Build an ALU


You will once again use the TTL chips to build circuits. Please remember to:

You can find a TTL pinout diagram printed in the cabinet or in this pdf.

Remember also that it can help to label the coordinates of your physical wires on your circuit diagrams.

Part 1: Build a one-bit full adder

Using the logic diagram below, build a full adder on your protoboard.

Plan carefully; you will need to leave space to build a multiplexor from a decoder on your board in the next two parts of the lab.

Logic diagram for a full adder

Test your circuit using the truth table in Figure B.5.3 (p. B-717) of your textbook.

Part 2: Build a two-bit decoder

One way to think of a decoder is a binary to unary converter: the two input bits specify a binary number. That number determines which output line is turned on, while the rest are off.

  1. Draw a circuit diagram for a two-bit decoder using four AND gates and two NOT gates.
  2. Build your two-bit decoder on the protoboard using the TTL chips.

Don’t disassemble your decoder—you will use it in the next step to build a four-input multiplexer.

Part 3: Build a four-input multiplexor

Turn your two-bit decoder into a four-input multiplexer by adding four two-input AND gates and three two-input OR gates, as follows.

Use the two inputs to your decoder as the selector lines. Use four logic switches as your multiplexer input (for now). Connect each input to an AND gate, along with one of the decoder outputs. Connect all the AND gate outputs to a four-input OR gate, which you will have to construct from two-input OR gates. The logisim circuit below shows this circuit, using your existing decoder:

Multiplexer built from a two-bit decoder

Part 4: Finish your ALU

Now that you have a one-bit adder and a four-input multiplexor, complete your ALU with AND and OR gates. Use the selector in your multiplexor to choose between addition (selector at 00), logical AND (selector at 01), and logical OR (selector at 10).

Extra Challenge: Subtraction

If you still have time, add a binvert input so that your ALU can subtract as well as add.

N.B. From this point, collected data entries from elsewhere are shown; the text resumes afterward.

gas-phase ion-pair formation e⁻ + In(hmds) → In⁺ + hmds⁻ + e⁻, hmds: bis(trimethylsilyl)amido / PBE0-D3(BJ)//ωB97X-D3(BJ) (remark: not checked against measurements) / thermochemical threshold energy at 0 K 6.78 eV
the gas-phase dissociative ionization e⁻ + SiHBr3 → SiBr3⁺ + H + 2 e⁻ / CCSD(T)//ωB97X-D3(BJ) (remark: not checked against measurements) / thermochemical threshold energy at 0 K 11.34 eV
gas-phase dissociative ionization e⁻ + Zr(iPr)(OMe)3 → Zr(iPr)(OMe)2 + OCH3⁺ (rearranged) + 2 e⁻ / PBE0-D3(BJ)//ωB97X-D3(BJ) (remark: not checked against measurements) / thermochemical threshold energy at 0 K 12.22 eV
the gas-phase dissociative ionization e⁻ + HfOBr2 → HfOBr⁺ + Br + 2 e⁻ / r2SCAN-D4//ωB97X-D3(BJ) (remark: not checked against measurements) / thermochemical threshold energy at 0 K 11.98 eV
dissociative electron attachment to gas-phase WF$_4$(NH$_2$) producing WF$_4$⁻ and NH$_2$ / ωB97M-V//ωB97X-D3(BJ) (remark: not checked against measurements) / thermochemical threshold energy at 0 K 1.52 eV
the gas-phase dissociative electron attachment e⁻ + MoClBr3 → MoBr3 + Cl⁻ / PBE0-D3(BJ)//ωB97X-D3(BJ) (remark: not checked against measurements) / thermochemical threshold energy at 0 K -0.05 eV
dissociative electron attachment to gas-phase PO$_2$Cl yielding POCl⁻ + O / r2SCAN-D4//ωB97X-D3(BJ) (remark: not checked against measurements) / thermochemical threshold energy at 0 K 3.55 eV
gas-phase ion-pair formation e⁻ + CoMe(CO)3 → Co(CO)3⁺ + CH3⁻ + e⁻ / B2GP-PLYP-D3(BJ)//ωB97X-D3(BJ) (remark: not checked against measurements; a ground state's spin is unsure) / thermochemical threshold energy at 0 K 9.93 eV
dissociative electron ionisation of isolated HfCl$_3$(NSi$_2$H$_6$) to HfCl$_2$(NSi$_2$H$_6$)⁺ + Cl + 2e⁻ (cation rearranged) / r2SCAN-D4//ωB97X-D3(BJ) (remark: not checked against measurements) / thermochemical threshold energy at 0 K 11.58 eV
gas-phase ion-pair formation e⁻ + MoCp2H → MoCpH⁺ + Cp⁻ + e⁻ / B2GP-PLYP-D3(BJ)//ωB97X-D3(BJ) (remark: not checked against measurements) / thermochemical threshold energy at 0 K 9.75 eV
dissociative electron ionisation of an isolated CFClBr molecule into CFCl⁺, atomic bromine and 2 outgoing electrons / CCSD(T)//ωB97X-D3(BJ) (remark: not checked against measurements) / thermochemical threshold energy at 0 K 11.93 eV
gas-phase dissociative ionization e⁻ + Ni(CO)(CNMe) → Ni(CNMe) + CO⁺ + 2 e⁻, CNMe: methyl isocyanide / B2GP-PLYP-D3(BJ)//ωB97X-D3(BJ) (remark: not checked against measurements) / thermochemical threshold energy at 0 K 16.50 eV
the gas-phase dissociative electron attachment e⁻ + CH2SH → HSCH⁻ + H, parent molecule: sulfanylmethyl radical / PBE0-D3(BJ)//ωB97X-D3(BJ) (remark: not checked against measurements) / thermochemical threshold energy at 0 K 3.32 eV
gas-phase ion-pair formation e⁻ + GeCl3(OEt) → GeCl2(OEt)⁺ + Cl⁻ + e⁻ / PBE0-D3(BJ)//ωB97X-D3(BJ) (remark: not checked against measurements) / thermochemical threshold energy at 0 K 8.23 eV
dipolar dissociation (DD) channel e⁻ + SiF(OH) → F⁻ + [Si(OH)]⁺ + e⁻ (gas phase) / ωB97M-V//ωB97X-D3(BJ) (remark: not checked against measurements) / thermochemical threshold energy at 0 K 9.68 eV
OH⁻ formation from GeF(OH)$_2$ by gas-phase DEA with loss of neutral GeF(OH) / B2GP-PLYP-D3(BJ)//ωB97X-D3(BJ) (remark: not checked against measurements) / thermochemical threshold energy at 0 K 0.24 eV
gas-phase dissociative ionization e⁻ + RhCp(SMe2) → Rh(SMe2) + Cp⁺ + 2 e⁻ / B2GP-PLYP-D3(BJ)//ωB97X-D3(BJ) (remark: not checked against measurements; a ground state's spin is unsure) / thermochemical threshold energy at 0 K 11.41 eV
the gas-phase dissociative ionization e⁻ + P(SH)3 → P(SH)2⁺ + SH + 2 e⁻ / PBE0-D3(BJ)//ωB97X-D3(BJ) (remark: not checked against measurements) / thermochemical threshold energy at 0 K 10.00 eV
the gas-phase ion-pair formation e⁻ + TiCpBr → TiBr⁺ + Cp⁻ + e⁻ / B2GP-PLYP-D3(BJ)//ωB97X-D3(BJ) (remark: not checked against measurements) / thermochemical threshold energy at 0 K 9.83 eV
gas-phase dissociative ionization e⁻ + WF6(NMe3) → WF5(NMe3)⁺ + F + 2 e⁻ / B2GP-PLYP-D3(BJ)//ωB97X-D3(BJ) (remark: not checked against measurements) / thermochemical threshold energy at 0 K 11.45 eV
Ru(NH2)⁻ + Cl dissociation channel of electron attachment to an isolated RuCl(NH2) molecule / PBE0-D3(BJ)//ωB97X-D3(BJ) (remark: not checked against measurements; a ground state's spin is unsure) / thermochemical threshold energy at 0 K 3.42 eV
EI fragmentation AlBr$_3$(C$_2$H$_4$) + e⁻ → [C$_2$H$_4$]⁺ + AlBr$_3$ + 2e⁻ (gas phase) / r2SCAN-D4//ωB97X-D3(BJ) (remark: not checked against measurements) / thermochemical threshold energy at 0 K 10.70 eV
the gas-phase dissociative electron attachment e⁻ + IrCl2Br2 → IrClBr2⁻ + Cl / CCSD(T)//ωB97X-D3(BJ) (remark: not checked against measurements; a ground state's spin is unsure) / thermochemical threshold energy at 0 K -1.27 eV
the gas-phase dissociative ionization e⁻ + HfCl3(SMe) → HfCl2(SMe)⁺ (rearranged) + Cl + 2 e⁻ / r2SCAN-D4//ωB97X-D3(BJ) (remark: not checked against measurements) / thermochemical threshold energy at 0 K 12.49 eV
loss of H⁻ from RhHCl2 on gas-phase electron attachment to leave neutral RhCl2 / PBE0-D3(BJ)//ωB97X-D3(BJ) (remark: not checked against measurements; a ground state's spin is unsure) / thermochemical threshold energy at 0 K 1.68 eV
gas-phase ion-pair formation e⁻ + GaMe2Et → GaMeEt⁺ + CH3⁻ + e⁻ / ωB97M-V//ωB97X-D3(BJ) (remark: not checked against measurements) / thermochemical threshold energy at 0 K 8.99 eV
dissociative electron ionisation of an isolated CHF$_2$CHF$_2$ molecule into CHF$_2$CHF⁺, atomic fluorine and 2 outgoing electrons, parent molecule: 1,1,2,2-tetrafluoroethane / ωB97M-V//ωB97X-D3(BJ) / thermochemical threshold energy at 0 K 14.26 eV
gas-phase dissociative electron attachment e⁻ + Hacac → CH3C(O)CHC(CH2)OH⁻ + H, parent molecule: acetylacetone (enol) / PBE0-D3(BJ)//ωB97X-D3(BJ) (remark: not checked against measurements) / thermochemical threshold energy at 0 K 1.77 eV
the gas-phase dissociative ionization e⁻ + TaF5(CO) → TaF4(CO) + F⁺ + 2 e⁻ / ωB97M-V//ωB97X-D3(BJ) (remark: not checked against measurements) / thermochemical threshold energy at 0 K 23.41 eV
gas-phase dissociative ionization e⁻ + TaF5(PMe3) → TaF5⁺ + PMe3 + 2 e⁻ / r2SCAN-D4//ωB97X-D3(BJ) (remark: not checked against measurements) / thermochemical threshold energy at 0 K 14.58 eV
gas-phase dissociative electron attachment e⁻ + SnH2Et → SnHEt⁻ + H / B2GP-PLYP-D3(BJ)//ωB97X-D3(BJ) (remark: not checked against measurements) / thermochemical threshold energy at 0 K 0.98 eV
O⁺ fragment ion production via e⁻ + RuO$_3$F$_2$ → RuO$_2$F$_2$ + O⁺ + 2e⁻ in the gas phase / ωB97M-V//ωB97X-D3(BJ) (remark: not checked against measurements; the double hybrid and the other functionals disagree; spin-contaminated) / thermochemical threshold energy at 0 K 15.23 eV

  1. Using b and binvert as inputs, draw the truth table for a one-bit selector whose inputs are \(b\) and \(\overline{b}\) with the binvert control signal. (You should find the resulting circuit to be simpler than a general one-bit selector with two independent inputs.)
  2. Wire the appropriate gate(s) to conduct the one-bit subtraction.
  3. Set the binvert and carry_in inputs and test that your ALU implements subtraction correctly.